I was just doing the following question:
If $a,b,c>0$ such that $a+b+c=abc$, prove that:
$\frac{1}{\sqrt{1+a^2}}+\frac{1}{\sqrt{1+b^2}}+\frac{1}{\sqrt{1+c^2}}\le \frac{3}{2}$
I think that this question can be solved through the use of homogenization, something which I attempted to do in the following way:
We have that $\frac{a+b+c}{abc}=1$ and hence also $\sqrt{\frac{a+b+c}{abc}}=1$. So $\frac{3}{2}*\sqrt{\frac{a+b+c}{abc}}=\frac{3}{2}$.
So all we have to prove now is $\frac{1}{\sqrt{1+a^2}}+\frac{1}{\sqrt{1+b^2}}+\frac{1}{\sqrt{1+c^2}}\le\frac{3}{2}*\sqrt{\frac{a+b+c}{abc}}$ which are homogenized and hence we do not need the original equality any more. This is where I couldn't continue from, and got stuck. Could you please explain to me how I could finish it off like this, or tell me why it can't and how it can be done using homogenization?

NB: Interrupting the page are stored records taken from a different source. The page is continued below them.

Calculated properties

Q: What does LAK on r2SCAN geometries give for an O atom (bonded to 1 In and 2 Ga at 1.83 to 2.16 Å) (the higher in coupling of 2 such) in amorphous InGaZnO₄ generated with a cooling rate of 3 K/ps (quenched, defect-free, sample ID 1) (remark: such values missed their lab check; a learned potential made the glass)?
A: The quadrupole coupling C_Q of ¹⁷O is 4.01 MHz.

Q: What does r²SCAN give for an O atom (bonded to 2 Ga and 1 Zn at 1.80 to 2.01 Å) in amorphous 1:3:6 indium-gallium-zinc oxide (quenched, defect-free, sample ID 3) (remark: such values missed their lab check; a learned potential made the glass; the sign means little, as η is near 1)?
A: The quadrupole coupling C_Q of ¹⁷O is 5.51 MHz and the field-gradient asymmetry η is 0.92.

Q: What does LAK on r2SCAN geometries give for an O atom (bonded to 2 Ga and 1 Zn; 3.82 Å from the defect) at an O vacancy holding two H (charge +2; as one H on metal and a hydroxyl; the missing O was bonded to 2 In, 1 Ga and 1 Zn; nearest metals Zn at 2.0 Å, Ga at 2.1 Å, In at 2.5 Å, In at 2.9 Å and Ga at 3.2 Å) in amorphous 1:2:1 indium-gallium-zinc oxide (remark: such values missed their lab check; a learned potential made the glass)?
A: The quadrupole coupling C_Q of ¹⁷O is 4.66 MHz.

Task: estimate the r²SCAN result for an O atom (bonded to 1 In and 2 Ga; 3.20 Å from the defect) at an O vacancy holding one H (charge +1; as H on metal; the missing O was bonded to 2 In and 1 Ga; nearest metals Ga at 1.8 Å, In at 2.1 Å, In at 2.2 Å, Ga at 3.1 Å and Ga at 3.2 Å) in amorphous 1:3:2 indium-gallium-zinc oxide (remark: such values missed their lab check; a learned potential made the glass).
Answer: quadrupole coupling C_Q of ¹⁷O 5.45 MHz and field-gradient asymmetry η 0.07

Q: What does r²SCAN give for an O atom (of a hydroxyl; neighbours In at 2.12 Å (which has 6 O), In at 2.20 Å (5 O), Zn at 2.27 Å (5 O); H at 0.987 Å; 0.99 Å from the defect) at interstitial H (charge -1; as a hydroxyl; nearest metals Zn at 2.6 Å, In at 2.7 Å, In at 2.7 Å, In at 2.8 Å and Zn at 3.0 Å) in amorphous In-Ga-Zn oxide (In:Ga:Zn = 2:1:2) (remark: such values missed their lab check; a learned potential made the glass; metals trap two of the electrons, and in HSE06 such forms are almost never as stable as charge +1; includes a lasting rearrangement of the glass)?
A: The quadrupole coupling C_Q of ¹⁷O is -5.45 MHz and the field-gradient asymmetry η is 0.66.

Task: estimate the r2SCAN with semicore states result for an O atom (bonded to 2 In and 1 Ga at 1.84 to 2.11 Å) in amorphous 5:1:3 indium-gallium-zinc oxide (quenched, defect-free, sample ID 4) (remark: such values missed their lab check; a learned potential made the glass).
Answer: quadrupole coupling C_Q of ¹⁷O 4.47 MHz

Q: What does LAK on r2SCAN geometries give for an O atom (bonded to 2 In and 2 Ga at 1.89 to 2.47 Å) in amorphous 3:1:1 indium-gallium-zinc oxide (quenched, defect-free, sample ID 4) (remark: such values missed their lab check; a learned potential made the glass)?
A: The quadrupole coupling C_Q of ¹⁷O is 3.38 MHz.

Task: estimate the r²SCAN result for an O atom (bonded to 1 In, 1 Ga and 2 Zn at 1.88 to 2.37 Å) in amorphous 2:1:1 indium-gallium-zinc oxide (quenched, defect-free, sample ID 6) (remark: such values missed their lab check; a learned potential made the glass).
Answer: quadrupole coupling C_Q of ¹⁷O 2.73 MHz and field-gradient asymmetry η 0.44

Q: What does LAK on r2SCAN geometries give for an O atom (bonded to 3 Ga; 2.91 Å from the defect) at interstitial H (charge -1; as H on metal; nearest metals Ga at 1.6 Å, Ga at 2.1 Å, Ga at 2.8 Å, Ga at 2.8 Å and Ga at 3.5 Å) in amorphous Ga₂O₃ (remark: such values missed their lab check; a learned potential made the glass; usually not the lowest form at this charge)?
A: The quadrupole coupling C_Q of ¹⁷O is 4.54 MHz.

Task: estimate the LAK on r2SCAN geometries result for an O atom (bonded to 4 Zn; 3.41 Å from the defect) at an O vacancy (charge +2; the missing O was bonded to 1 In, 2 Ga and 1 Zn; nearest metals In at 2.2 Å, Ga at 2.2 Å, Ga at 2.4 Å, Zn at 3.1 Å and Ga at 3.2 Å) in amorphous 4:2:3 indium-gallium-zinc oxide (remark: such values missed their lab check; a learned potential made the glass; the structure isn't a minimum in HSE06).
Answer: quadrupole coupling C_Q of ¹⁷O -2.11 MHz

Task: estimate the r²SCAN result for an O atom (neighbours Ga at 1.88 Å (which has 4 O), In at 2.09 Å (6 O), In at 2.16 Å (5 O); 2.43 Å from the defect) at interstitial H (charge -1; as H on metal; nearest metals Ga at 1.6 Å, Ga at 2.4 Å, In at 2.4 Å, Zn at 2.5 Å and Zn at 3.2 Å) in amorphous In-Ga-Zn oxide (In:Ga:Zn = 1:1:2) (remark: such values missed their lab check; a learned potential made the glass; usually not the lowest form at this charge).
Answer: quadrupole coupling C_Q of ¹⁷O 3.32 MHz and field-gradient asymmetry η 0.41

The homogenization gives: $$\sum_{cyc}\frac{1}{\sqrt{\frac{abc}{a+b+c}+a^2}}\leq\frac{3}{2}\sqrt{\frac{a+b+c}{abc}}$$ or $$\sum_{cyc}\sqrt{\frac{bc}{(a+b)(a+c)}}\leq\frac{3}{2},$$ which is true by AM-GM: $$\sum_{cyc}\sqrt{\frac{bc}{(a+b)(a+c)}}\leq\frac{1}{2}\sum_{cyc}\left(\frac{c}{a+c}+\frac{b}{a+b}\right)=$$ $$=\frac{1}{2}\sum_{cyc}\left(\frac{c}{a+c}+\frac{a}{c+a}\right)=\frac{3}{2}.$$